Alboga’s complaints were echoed by the Secretary-General of the Central Council of Muslims in Germany [Zentralrats der Muslime in Deutschland (ZMD)], Aiman Mazyek, who said the Islam conference “urgently needs a general overhaul” because it is not a “dialogue among equals.”
The head of the Turkish Community in Germany [Türkische Gemeinde in Deutschland (TGD)], Kenan Kolat, called on the German government to create a new Integration Ministry that would take the responsibility for organizing the German Islam Conference away from the Interior Ministry.
The director of the Islamic Council of Germany [Islamrats für die Bundesrepublik Deutschland (IR)], Ali Kizilkaya, described the German Islam Conference as “a train heading in the wrong direction” because the event is built on “security concerns and mistrust.”
The center-left Social Democratic Party (SPD), eager to court disgruntled Muslim voters in a desperate bid to unseat Merkel this fall, has jumped on the anti-Friedrich bandwagon with enthusiasm.

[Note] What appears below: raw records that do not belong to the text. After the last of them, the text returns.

Relaxed point defects in TeBa5Ag2P2O14 (R-3m)

Each is one defect in a periodic cell, named by the atoms that it adds and removes. Nearby atoms may have rearranged, and its site needn't be the most stable one. Unless it was free, the lattice is the bulk crystal's, which may come from another functional.

Te in place of one Ag atom (Ag5Ba15O42P6Te4, charge +2, atomic moments summing to 0.8 μB), loosely relaxed in r2SCAN:
72
Lattice="0 -10.1524 0 -8.7922 -5.0762 0 0 3.3841 -12.3816" pbc="T T T"
Ba -5.775 -10.205 -11.303
O -1.365 -7.466 -11.25
Ba -3.019 -5.097 -11.318
O -7.442 -2.404 -11.252
Ba -0.028 0.078 -11.32
O -4.574 -7.584 -11.242
O -5.956 -5.243 -11.241
O -4.27 -2.53 -11.244
O -2.878 -0.116 -11.248
O -8.774 -10.08 -11.043
O -7.379 -7.683 -11.044
O -1.354 -2.606 -11.009
Te -8.764 -8.48 -10.006
Ag -2.93 -8.452 -9.82
Ag -5.878 -3.39 -9.82
Ba -8.784 -11.933 -8.799
Ba -5.788 -6.731 -8.785
Ba -2.994 -1.653 -8.812
O -8.783 -6.475 -8.366
O -7.061 -9.458 -8.289
O -1.707 -4.376 -8.324
O -4.555 -9.451 -8.222
O -2.955 -6.552 -8.236
O -4.216 -4.379 -8.244
O -7.522 -4.309 -8.208
O -5.81 -1.477 -8.227
O -1.245 0.772 -8.224
P -5.821 -10.174 -7.688
P -8.785 -5.062 -7.711
P -2.944 -5.091 -7.711
O -8.782 -11.883 -6.226
O -5.871 -10.146 -6.168
Ba -2.944 -8.459 -6.18
O -5.839 -6.776 -6.19
O -2.89 -5.051 -6.191
Ba -5.818 -3.376 -6.181
Ba -0.002 -3.357 -6.211
O -2.973 -1.695 -6.195
O -0.006 -0.112 -6.195
P -8.78 -11.848 -4.71
P -5.868 -6.776 -4.668
P -2.928 -1.69 -4.673
O -8.774 -10.391 -4.171
O -1.662 -2.422 -4.151
O -7.527 -12.567 -4.133
O -2.906 -10.39 -4.118
O -7.131 -7.508 -4.135
O -4.617 -7.496 -4.096
O -1.239 -7.485 -4.127
O -5.883 -5.325 -4.111
O -4.177 -2.404 -4.082
Ba -5.867 -10.148 -3.587
Ba -2.928 -5.073 -3.593
Ba -0.001 -0.01 -3.602
Ag -8.784 -8.465 -2.616
Ag -2.927 -8.477 -2.608
Ag -5.883 -3.38 -2.601
Ba -0.023 -6.764 -1.335
O -4.538 -9.371 -1.152
O -4.304 -4.29 -1.167
O -0.009 -1.538 -1.165
O -5.954 -11.766 -1.065
O -7.318 -9.434 -1.062
O -1.357 -9.258 -1.062
Ba -5.855 -6.77 -1.108
O -2.883 -6.7 -1.134
O -1.51 -4.304 -1.141
O -7.446 -4.183 -1.065
Ba -2.939 -1.695 -1.11
Te -2.96 -5.064 -0.068
Te -5.861 -10.149 -0.04
Te -0.004 -0.007 -0.048

Te in place of one Ba atom (Ag6Ba14O42P6Te4, charge +2), loosely relaxed in r2SCAN:
72
Lattice="0 -10.1524 0 -8.7922 -5.0762 0 0 3.3841 -12.3816" pbc="T T T"
Te -5.984 -6.748 -12.323
Te -8.784 -1.776 -12.321
Te -2.901 -1.61 -12.325
Te -0.032 0.007 -12.047
O -6.325 -5.138 -11.351
O -1.307 -2.075 -11.364
O -4.477 -7.287 -11.291
O -0.286 -5.276 -11.292
O -4.085 -2.681 -11.294
O -1.204 2.195 -11.342
Ba -5.904 -10.146 -11.163
O -7.129 -7.759 -11.192
Ba -2.948 -5.096 -11.198
O -7.329 -2.262 -11.192
O -3.229 -0.121 -11.192
Ag -2.935 -8.448 -9.818
Ag -5.867 -3.44 -9.828
Ag -0.087 -3.319 -9.83
Ba -8.752 -11.998 -8.809
Ba -5.976 -6.728 -8.776
Ba -2.835 -1.59 -8.763
O -7.06 -9.456 -8.426
O -2.8 -6.508 -8.365
O -4.192 -4.415 -8.331
O -1.683 -4.259 -8.28
O -5.768 -1.451 -8.315
O -1.235 0.717 -8.252
O -4.561 -9.401 -8.136
O -8.758 -6.548 -8.051
O -7.49 -4.354 -8.117
P -2.903 -5.076 -7.769
P -5.85 -10.162 -7.74
P -8.787 -5.056 -7.627
Ba -8.67 -8.661 -6.266
O -6.073 -10.191 -6.23
Ba -2.827 -8.361 -6.186
O -5.725 -6.838 -6.171
O -0.117 -6.712 -6.152
O -2.93 -5.119 -6.244
Ba -5.722 -3.346 -6.204
O -3.249 -1.71 -6.166
O -0.101 0.143 -6.112
P -5.782 -6.784 -4.654
P -2.953 -1.686 -4.674
P -8.771 -11.87 -4.636
O -1.609 -2.399 -4.355
O -7.475 -12.601 -4.198
O -2.901 -10.388 -4.122
O -7.042 -7.524 -4.121
O -5.817 -5.321 -4.13
O -8.732 -10.436 -4.028
O -4.527 -7.472 -4.034
O -1.191 -7.536 -4.006
O -4.088 -2.436 -3.909
Ba -5.844 -10.143 -3.627
Ba -8.786 -5.103 -3.616
Ba -2.913 -5.075 -3.62
Ag -0.071 -3.309 -2.861
Ag -5.905 -3.394 -2.554
Ag -2.934 -8.48 -2.438
O -5.95 -11.601 -1.173
O -1.389 -9.755 -1.176
O -4.861 -9.169 -1.176
O -2.598 -6.444 -1.176
O -7.522 -4.38 -1.155
O -4.195 -4.309 -1.178
Ba -8.775 -12.024 -1.131
Ba -5.734 -6.646 -1.119
Ba -3.155 -1.624 -1.103
O -7.725 -9.506 -0.917
O -8.44 -6.973 -0.917
O -1.5 -3.774 -0.919

Te in place of one P atom (Ag6Ba15O42P5Te4, charge +1), loosely relaxed in r2SCAN:
72
Lattice="0 -10.1524 0 -8.7922 -5.0762 0 0 3.3841 -12.3816" pbc="T T T"
Te -8.79 -11.853 -12.319
Ba -5.858 -10.155 -11.355
Ba -8.788 -5.093 -11.426
Ba -2.929 -5.081 -11.357
O -7.21 -7.56 -11.281
O -4.494 -7.558 -11.296
O -5.857 -5.208 -11.281
O -4.295 -2.482 -11.296
O -1.579 -2.483 -11.272
O -2.929 -0.133 -11.277
O -8.786 -10.268 -11.229
O -1.355 -7.553 -11.201
O -7.435 -2.479 -11.198
Ag -8.791 -8.492 -9.855
Ag -2.985 -8.451 -9.85
Ag -5.805 -3.374 -9.852
Ba -8.791 -11.732 -8.878
Ba -5.77 -6.817 -8.911
Ba -3.019 -1.74 -8.909
O -0.005 -1.686 -8.357
O -7.314 -4.215 -8.323
O -1.48 0.868 -8.312
O -7.131 -9.436 -8.238
O -4.617 -9.378 -8.239
O -2.978 -6.511 -8.247
O -1.663 -4.366 -8.236
O -4.177 -4.301 -8.243
O -5.821 -1.433 -8.249
P -5.857 -10.138 -7.697
P -2.939 -5.062 -7.697
Te 0 0.007 -7.614
O -8.785 -11.927 -6.218
O -5.856 -10.146 -6.169
O -5.904 -6.745 -6.228
O -2.944 -5.067 -6.169
O -2.87 -1.668 -6.23
Ba -8.791 -8.625 -6.135
Ba -3.1 -8.349 -6.132
Ba -5.694 -3.276 -6.133
O -8.782 -5.114 -5.815
P -8.788 -11.915 -4.686
P -5.915 -6.731 -4.696
P -2.866 -1.655 -4.697
O -2.881 -10.356 -4.158
O -5.899 -5.279 -4.157
O -7.525 -12.621 -4.133
O -8.787 -10.456 -4.144
O -7.162 -7.47 -4.148
O -4.658 -7.454 -4.129
O -1.261 -7.542 -4.136
O -4.127 -2.375 -4.136
O -1.623 -2.397 -4.145
Ba -5.857 -10.151 -3.514
Ba -2.93 -5.074 -3.512
Ba -8.79 -5.078 -3.325
Ag -8.788 -8.455 -2.594
Ag -2.915 -8.475 -2.58
Ag -5.866 -3.398 -2.58
O -7.221 -9.372 -1.15
Ba -8.79 -11.853 -1.069
O -5.86 -11.724 -1.15
O -4.506 -9.365 -1.15
O -1.357 -9.378 -1.066
Ba -5.854 -6.771 -1.074
O -8.791 -6.655 -1.061
O -2.928 -6.647 -1.148
O -7.427 -4.305 -1.063
O -4.279 -4.288 -1.149
O -1.564 -4.295 -1.144
Ba -2.93 -1.693 -1.072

The Interior Minister of Lower Saxony, the SPD’s Boris Pistorius, accused Friedrich of fomenting “Islamophobia” by making “insensitive comments.” Pistorius said the original goal of the German Islam Conference “was to talk about Islam” but Friedrich and his predecessor, Thomas de Maizière, changed the focus to “security and terrorism” and this shift has “alienated” Muslim participants. Pistorius said that after the federal elections, a victorious SPD would re-conceptualize the conference by “carefully separating the concepts of Islam and Islamism.”
The parliamentary secretary of the SPD, Thomas Oppermann, accused Friedrich of leading the Islam Conference to an impasse, and said, “We want to put the dialogue with Muslims on a new basis.” The Integration Minister of North Rhine-Westphalia, SPD politician Guntram Schneider, hinted at what such a “reorientation of the conference” might entail when he complained that the event did not address “Islamophobia.”
Potential SPD coalition partners also joined the electioneering. Left Party politician Christine Friedrich Buchholz accused Friedrich of not being really interested in a genuine dialogue with Muslims. Green Party leader Renate Künast said the conference needed a “reset” because Friedrich had “smashed too many dishes.”
In any event, this is not the first time the German Islam Conference has ended in failure. The official focus of the conference in 2012 was to find ways to deal with the spiraling rates of forced marriages and domestic violence among Muslims in Germany.
But Muslim representatives attending that event were in no mood for compromise. Then, like now, they refused to accept responsibility for any of the innumerable irritants in German-Muslim relations. Instead, they insisted that the German government amend its “misguided” approach to Muslim integration.
The 2012 event ended without a joint press conference because of lingering Muslim pique at “offensive” comments that were allegedly uttered at the press conference that ended the 2011 event.